- [REQUIREMENT]: According to the forum thread about splitting players into teams, which two players make up the smaller team in the asker's sample split?

[[ PASSAGE, beginning ]]

Asked 20/4, 2023 at 13:20 Answered 20/4, 2023 at 21:43

Feels like this should be straightforward but I have been through stack overflow and combn help, and cannot see solution.

The below players need to be in teams of 3 versus 2. I need to find all possible combinations of teams. For example two possible teams are "Ross", "Bobby" and "Casper" in one team, and "Max" and "Jake" in the other team. How can I code this?

players <- c("Ross", "Bobby", "Max", "Casper", "Jake")

Filmy answered 20/4, 2023 at 13:20 Comment(3)

FYI, many developers strongly discourage the use of left-to-right assignment in scripts. It makes the assignment action non-obvious, which drastically reduces clarity about the data flow (which variables exist, and what is their current value?) and thus makes code harder to read, debug and modify. – Relax 20/4, 2023 at 13:41

I use pipes in my code and put assignment on right so everything flows from top to bottom – Filmy 20/4, 2023 at 15:5

Please have a look at the second-to-last paragraph of this comment explaining why this is a bad idea for code maintainability. – Relax 20/4, 2023 at 15:28

I think the key step is to randomly choose 3 (or 2) out of 5 players to generate the first team, and the remaining are naturally assigned to the second team.

[[ PASSAGE, end ]]
[[ DATASET CONTENT, beginning ]]

* surface reaction between MoO2Cl2* and AlH3* giving AlH3Cl* and MoO2Cl* on molybdenum (110): harmonic transition-state theory on r2SCAN+rVV10//rev-vdW-DF2 (remark: the same calculation in rev-vdW-DF2 missed its lab check on barriers; only an estimate, as no saddle converged) log10 of the forward rate constant in s⁻¹ (200 °C, per site at unit coverages) -5.7, log10 of the forward rate constant in s⁻¹ (300 °C, per site at unit coverages) -2.5, log10 of the forward rate constant in s⁻¹ (400 °C, per site at unit coverages) -0.4
* the reaction CF* → C* + F* on Ru(0001): harmonic transition-state theory on RPBE//rev-vdW-DF2 log10 of the forward rate constant in s⁻¹ (200 °C) 2.1, log10 of the forward rate constant in s⁻¹ (300 °C) 4.0, log10 of the forward rate constant in s⁻¹ (400 °C) 5.4, log10 of the backward rate constant in s⁻¹ (300 °C, per site at unit coverages) 2.1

Calculated properties

* rhombohedral NiI3 (R-3): HSE06 calculated bandgap 0.00 eV
* hexagonal K3Sr3AlP4 (P63mc): HSE06 calculated bandgap 1.81 eV
* monoclinic Pa2OF8 (C2/m): r2SCAN calculated bandgap 3.93 eV
* orthorhombic Bi3IrO7 (Cmcm): HSE06 calculated bandgap 0.00 eV
* tetragonal La2YMgO (P4/mmm): r2SCAN+rVV10 calculated bandgap 0.00 eV
* monoclinic Na3UNp2N6 (C2/m): HSE06 calculated bandgap 0.48 eV
* pyroxene CaMnGe2O6: HSE06 calculated bandgap 2.91 eV; vs experiment: band gap 3.44 eV (powder, diffuse reflectance)
* monoclinic La2PdS3 (C2/c): HSE06 calculated bandgap 1.69 eV
* orthorhombic Ce2US5 (Pnma): r2SCAN calculated bandgap 0.17 eV
* C6H6O2S (P21/c): HSE06 calculated bandgap 3.06 eV
* orthorhombic AgInSbS4 (Imma): HSE06 calculated bandgap 0.00 eV
* Mn4Si5O15 (P-1): r2SCAN+U calculated bandgap 1.11 eV
* monoclinic C6H24B2CrN2 (C2/c): HSE06 calculated bandgap 4.47 eV
* tetragonal RaFeAsO (P4/nmm): HSE06 calculated bandgap 0.00 eV
* orthorhombic C8H8Cl4N4Pt (Cmce): HSE06 calculated bandgap 3.49 eV
* monoclinic BiCd(BF4)F6 (P21/c): r2SCAN calculated bandgap 3.24 eV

GaS (#58) was studied in r2SCAN, where its volume equals 22.8 Å³/atom. In experiments on GaS (P63/mmc), the volume is 21.57 Å³/atom (diffraction).
Within r2SCAN+rVV10, MgGa2Te4 (#82) is found to have a density of 4.99 g/cm³, an energy above competing phases of -5 meV/atom and a cohesive energy of 3.11 eV/atom.
Within r2SCAN+rVV10, ScTi2Sn (Cmcm) is found to have an elongation of the equilibrium shape of 1, a flatness of the equilibrium shape of 1.66, a share of the equilibrium shape on its main form of face of 40 %, a mean surface energy of the equilibrium shape of 1.52 J/m², a formation energy of a 5 nm particle of -0.198 eV per atom and a sphericity of the equilibrium shape of 0.88.
Within r2SCAN+rVV10, Cd3BeSe4 (#121) is found to have a shear modulus of 21 GPa and a Young's modulus of 56 GPa.
SrCuSeF (#129) was studied in r2SCAN, where its net moment equals 0.00 μB/atom.
Ag7Al3 (#12) was studied in r2SCAN, where its shear modulus equals 30 GPa and its Young's modulus equals 81 GPa.
Within r2SCAN, CrHf7Zr8O32 (#121) is found to have a density of 7.97 g/cm³, an energy above competing phases of 53 meV/atom and a cohesive energy of 7.46 eV/atom.
Within r2SCAN+U, RbVO3 (Pbcm) is found to have a calculated least direct gap of 3.52 eV. Experimentally, it has a band gap of 3.1 eV (powder, 295 K, diffuse reflectance).
Cu3Au-type La3In was studied in r2SCAN+rVV10 (remark: the magnetic order is undecided), where its largest atomic moment equals 0.14 μB, its magnetisation equals 0.06 T, its size of the spin polarisation at Fermi level equals 15 % and its lead of parallel spins over the best other order equals 1 meV per magnetic atom.
Within r2SCAN, AuZr23N12 (#25) (spin polarisation off) is found to have a density of 7.03 g/cm³, a cohesive energy of 6.62 eV/atom and a states at Fermi level of 0.401 per eV per atom.
ScCu4Al(2 2 1) surface (#65) was studied in r2SCAN, where its work function equals 4.11 eV.
La2Cu2O5(1 1 0) surface (#55) was studied in r2SCAN (remark: on (110), next to Cu and O), where its barrier to splitting gaseous H2 in r2SCAN equals 0.25 eV, its barrier to splitting adsorbed H2 in r2SCAN equals 0.37 eV, its transition-state energy for splitting H2 in r2SCAN equals 0.25 eV and its energy of H2's fragments side by side in r2SCAN equals -0.46 eV.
Calculated properties

Calculations on trigonal LaMn₂O₆ (space group P3̄1m, trigonal) with BEEF-vdW yield a formation energy of -2.2 eV per atom.
Calculations on orthorhombic V₂Co₃Ni (space group Cmmm, orthorhombic) with WC yield a formation energy of -0.2 eV per atom.
Calculations on monoclinic Cu₂In₂STe₃ (space group C2, monoclinic) with vdW-DF-cx (remark: doubtful: it includes the strain energy of another functional's geometry) yield a formation energy of -0.3 eV per atom.
With SOGGA, we obtain for trigonal TiTaHfRu₃ (space group P3m1, trigonal) a formation energy of -0.6 eV per atom.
DFT results

Cu2HgGeTeS3 (No. 8), (11-2) slab; r²SCAN; specific surface energy: 0.39 J/m^2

First-principles data

stannite-type Cu2HgSnS4, -2% strain applied along the [110] axis by r2SCAN meta-GGA → lowest optical phonon at the zone centre (negative if imaginary) 43.35 cm⁻¹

Simulation summary

Within HISS, Ca2SF2 (11-20) (P-3m1) (9.7 Å thick) is found to have an E_vac − E_CBM of 1.20 eV. A neutral antimony antisite on the copper site in CuZr5Sb3 (P6_3/mcm) (supercell size: 36 atoms, reference: pure elements) was studied in r2SCAN, where its formation enthalpy equals -0.56 eV. A neutral Au vacancy (next to 4 Au, 6 Mn and 2 Pd) in Mn2PdAu3 (Cmmm) (36-atom cell, from the pure elements) was studied in PBEsol, where its formation enthalpy equals 1.45 eV. Within r2SCAN+SOC, a neutral copper self-interstitial in CuPt7Ca2P3 (I-4m2) (supercell size: 26 atoms, reference: pure elements) (remark: doubtful: it includes the strain energy of another functional's geometry) is found to have a formation enthalpy of 0.62 eV. Within r2SCAN+rVV10, substitutional iron on the platinum site (next to 3 S and 3 Se) in Pt2SSe3 (P3m1) (1/8 substitution) is found to have a cell parameter a of 3.680 Å, a lattice parameter c of 10.18 Å, an average of the 6 shortest interatomic distances from the doping site of 2.384 Å and a lattice volume change on a per-atom basis of -3.569 %. Substitutional chromium on the vanadium site in GaAgV (P4/nmm) (1/8 substitution) was studied in PET-OMat-S (machine-learned potential), where its energy of substitution equals 0.28 eV. Within PBEsol, a neutral vacancy on the fluorine sublattice in CrRb2F6 (Fm-3m) (supercell size: 36 atoms, reference: pure elements) is found to have a formation enthalpy of 3.15 eV. Within r2SCAN+D3(BJ)-ATM, Al5AuPtSr (100) (Imm2) (4.1 Å thick) (remark: doubtful) is found to have an average DOS within approximately ±0.2 eV of the Fermi level of 0.668 states/eV per atom. Substitutional arsenic on the selenium site (site 2 of 2) in W3Se2Te4 (P3m1) (1/8 substitution) was studied in DD-RSH-CAM, where its theoretical ε(lowest unoccupied) − ε(highest occupied) equals 0.000 eV. A neutral hydrogen interstitial in Nb4Ba3O12 (Im-3m) (supercell size: 38 atoms, reference: pure elements) was studied in PBEsol (remark: doubtful), where its formation enthalpy equals 0.75 eV. Substitutional chromium on the vanadium site in VMoSe2Te2 (P3m1) (1/4 substitution) was studied in r2SCAN+rVV10, where its cell parameter a equals 3.461 Å, its lattice parameter c equals 13.45 Å, its average of the 6 shortest interatomic distances from the doping site equals 2.586 Å and its lattice volume change on a per-atom basis equals 0.386 %. Within BEEF-vdW, the (110) surface of In4HgTe3 (P2/c) (11.1 Å film) (remark: doubtful: it includes the strain energy of another functional's geometry) is found to have a surface energy of 0.26 J/m^2.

[[ DATASET CONTENT, end ]]

- [OUTPUT OF THE EXERCISE]: "Max" and "Jake".